Suzanne Treister

"HEXEN 2.0" (2009-2011) looks into histories of scientific research behind government programmes of mass control, investigating parallel histories of countercultural and grass roots movements. "HEXEN 2.0" charts, within a framework of post-WWII U.S. governmental and military imperatives, the coming together of scientific and social sciences through the development of cybernetics, the history of the internet, the rise of Web 2.0 and increased intelligence gathering, and implications for the future of new systems of societal manipulation towards a control society.

"HEXEN 2.0" specifically investigates the participants of the seminal Macy Conferences (1946-1953), whose primary goal was to set the foundations for a general science of the workings of the human mind. The project simultaneously looks at diverse philosophical, literary and political responses to advances in technology including the claims of Anarcho-Primitivism and Post Leftism, Theodore Kaczynski/The Unabomber, Technogaianism and Transhumanism, and traces precursory ideas such as those of Thoreau, Warren, Heidegger and Adorno in relation to visions of utopic and dystopic futures from science-fiction literature and film.

Based on actual events, people, histories and scientific projections of the future, and consisting of alchemical diagrams, a Tarot deck, photo-text works, pencil drawings, a video and a website, "HEXEN 2.0" offers a space where one may use the works as a tool to envision possible alternative futures.

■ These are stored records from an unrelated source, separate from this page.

Simulation summary

T-phase bismuth ferrite
functional: LDA+U
volume: 12.6 Å³/atom
experiment: BiFeO3 (R3c): volume 12.46 Å³/atom (298 K, diffraction)

Cu4PtPd3 (space group P4/mmm, tetragonal), P4/mmm order with 50% unlike pairs
functional: r2SCAN+SOC
volume: 13.2 Å³/atom

W5AlTa4 (space group P4/mmm, tetragonal), +2.4% biaxial strain in the (100) plane
functional: r2SCAN meta-GGA
volume: 16.9 Å³/atom

BiBaN3 (space group Pm-3m, cubic)
functional: HSE06 hybrid DFT
volume: 16.4 Å³/atom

"HEXEN 2.0" is the sequel to "HEXEN 2039" which imagined new technologies for psychological warfare through investigating links between the occult and the military in relation to histories of witchcraft, the US film industry, British Intelligence agencies, Soviet brainwashing and behaviour control experiments of the U.S. Army.

About the artist:

Suzanne Treister (b.1958 London UK) studied at St Martin's School of Art, London (1978-1981) and Chelsea College of Art and Design, London (1981-1982) based in London having lived in Australia, New York and Berlin. Initially recognized in the 1980s as a painter, she became a pioneer in the digital/new media/web based field from the beginning of the 1990s, making work about emerging technologies, developing fictional worlds and international collaborative organisations. Utilising various media, including video, cd-rom (see her resurrected Time Travelling with Rosalind Brodsky cd-rom), the internet, interactive technologies, photography, drawing and watercolour, Treister has evolved a large body of work which engages with eccentric narratives and unconventional bodies of research to reveal structures that bind power, identity and knowledge. Often spanning several years, her projects comprise fantastic reinterpretations of given taxonomies and histories that examine the existence of covert, unseen forces at work in the world, whether corporate, military or paranormal.